Poster: Scaling Up Deep Neural Network optimization for Edge Inference†

Deep neural networks (DNNs) have been increasingly deployed on and integrated with edge devices, such as mobile phones, drones, robots and wearables. To run DNN inference directly on edge devices (a.k.a. edge inference) with a satisfactory performance, optimizing the DNN design (e.g., network architecture and quantization policy) is crucial. While state-of-the-art DNN designs have leveraged performance predictors to speed up the optimization process, they are device-specific (i.e., each predictor for only one target device) and hence cannot scale well in the presence of extremely diverse edge devices. Moreover, even with performance predictors, the optimizer (e.g., search-based optimization) can still be time-consuming when optimizing DNNs for many different devices. In this work, we propose two approaches to scaling up DNN optimization. In the first approach, we reuse the performance predictors built on a proxy device, and leverage the performance monotonicity to scale up the DNN optimization without re-building performance predictors for each different device.

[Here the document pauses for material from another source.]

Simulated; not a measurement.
{"molecule": "AsMe2(iPr)", "what": "How isopropyldimethylarsine ionises, takes up an electron and breaks into ions, in the gas", "formula": "C5H13As", "ligands": {"Me": "methyl", "iPr": "isopropyl"}, "about": "Each species is calculated as one molecule in vacuum, in its lowest form found. Molecules are chosen to fill series, and some have never been made.", "series": ["The ions of MMe2(iPr), in the gas", "The ions of As(iPr)X2, in the gas", "The ions of AsMe2X, in the gas", "The ions of AsMe₃₋ₙ(iPr)ₙ, in the gas", "Ions by the loss of Me from MMe2(iPr), in the gas", "Ions by the loss of X from As(iPr)X2, in the gas", "Ions by the loss of Me from AsMe2X, in the gas", "Ions by the loss of iPr from MMe2(iPr), in the gas", "Ions by the loss of iPr from As(iPr)X2, in the gas", "Ions by the loss of X from AsMe2X, in the gas"], "method": {"program": "PySCF 2.15.1, with density fitting. Our own code converges most of its orbitals, by direct minimisation, moves the atoms, and does some of its sums in a faster order.", "structures": "Relaxed in ωB97X-D3(BJ) and def2-TZVP (def2-SVP on C and H past 12 atoms), with core potentials beyond Kr, and with diffuse s and p functions for an anion. Differences of its forces gave the harmonic vibrations.", "search": "A neutral's shapes, conformers and spins were searched with the learned potential OrbMol-v2, and then with DFT. Each ion was relaxed in its likely spins, first in def2-SVP, from the neutral's structure, from forms that the potential proposed and, with up to 8 atoms, from stretched and bent ones. It's the lowest form that any start reached, even if its bonds changed. Other isomers weren't searched for, and may lie lower.", "energies": "Differences of single points on those structures, with all electrons and scalar relativity (X2C), in x2c-TZVPPall with diffuse s, p and d functions (on H, x2c-TZVPall with a diffuse s). Each electronic state is the lowest found in ωB97X-D3(BJ), and the other methods start from it. Open shells are unrestricted, and so is a singlet where that was found to lower it. The main method is ωB97M-V, whose VV10 term is added after convergence, and B2GP-PLYP is a double hybrid. Each species has the spin that is lowest in ωB97M-V, unless all three other functionals put another lower. PBE0, and r²SCAN more so, tend to spread a hole or an extra electron too widely, which makes such ions too stable. An anion counts only if it holds its electron, in ωB97M-V and at its own structure, since the energy of one that doesn't depends on the basis.", "CCSD(T)": "On BHandHLYP's determinant of the same state, in x2c-QZVPPall with diffuse s to f functions (on H, x2c-TZVPPall with diffuse s and p). The empty orbitals are cut to the natural ones with fillings over about 10⁻⁴, and MP2 adds the rest. The valence is correlated, with the outer core of groups 1 to 12 and the filled d shell of groups 13 and 14. It isn't extrapolated to a complete basis.", "shared_terms": "Every method's value includes the same spin–orbit shift, from two-component X2C with Boettger's screening, in a split-valence basis, with 30% exact and 70% non-collinear Slater exchange, whose spin part is scaled where a transition metal's spin would otherwise change. In tests that scaling itself lowered a state by up to 0.14 eV (2% of an ionisation energy), and which states had it isn't recorded. The shift can also miss much of a degenerate level's lowering, which matters most in small radicals of heavy metals. Adiabatic values and thresholds are for 0 K, with the same unscaled zero-point energies. Vertical ones have none. An affinity is positive where the anion lies below the neutral.", "neutrals_whose_search_was_refined_in_PBE0-D3(BJ)_in_dft": ["AsMe2(iPr)", "CH3", "AsMe2", "iPr"]}, "checks_against_measurements": ["On 58 measured vertical ionisation energies of main-group molecules (all closed-shell, and mostly halides, hydrides and organics), ωB97M-V is off by a mean of 0.14 eV (1.3%), which passes the limit of 3% that was set beforehand, as do its trends. Its mean signed error is -0.7%, and its largest is 0.64 eV. Its differences between related molecules are 8% off, and 123 of the 123 that are clearly not zero have the right sign. The other methods' mean errors are PBE0-D3(BJ) 2.6% on 58, r²SCAN-D4 3.9% on 58, B2GP-PLYP-D3(BJ) 1.5% on 58, CCSD(T) 0.8% on 57.", "On 34 measured adiabatic ionisation energies of main-group molecules (mostly small hydrides, halides and alkyls, and none of Ga, In, Sn or Zn), ωB97M-V is off by a mean of 0.16 eV (1.6%), which passes the limit of 3% that was set beforehand, as do its trends. Its mean signed error is -1.5%, and its largest is 0.49 eV. Its differences between related molecules are 6% off, and 62 of the 63 that are clearly not zero have the right sign. The other methods' mean errors are PBE0-D3(BJ) 2.0% on 52, r²SCAN-D4 2.6% on 52, B2GP-PLYP-D3(BJ) 1.4% on 52, CCSD(T) 0.7% on 52. Cases that ωB97M-V was probably fitted to don't count for it.", "On 16 measured thresholds of dissociative ionisation (of halomethanes, three hydrides and three carbonyls), ωB97M-V is off by a mean of 0.25 eV (2.1%), which passes the limit of 3% that was set beforehand, as do its trends. It had no case like this one, so this counts as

In the second approach, we build scalable performance predictors that can estimate the resulting performance (e.g., inference accuracy/latency/energy) given a DNN-device pair, and use a neural network-based automated optimizer that takes both device features and optimization parameters as input and then directly outputs the optimal DNN design without going through a lengthy optimization process for each individual device.

[1]  Jingtong Hu,et al.  On Neural Architecture Search for Resource-Constrained Hardware Platforms , 2019, ArXiv.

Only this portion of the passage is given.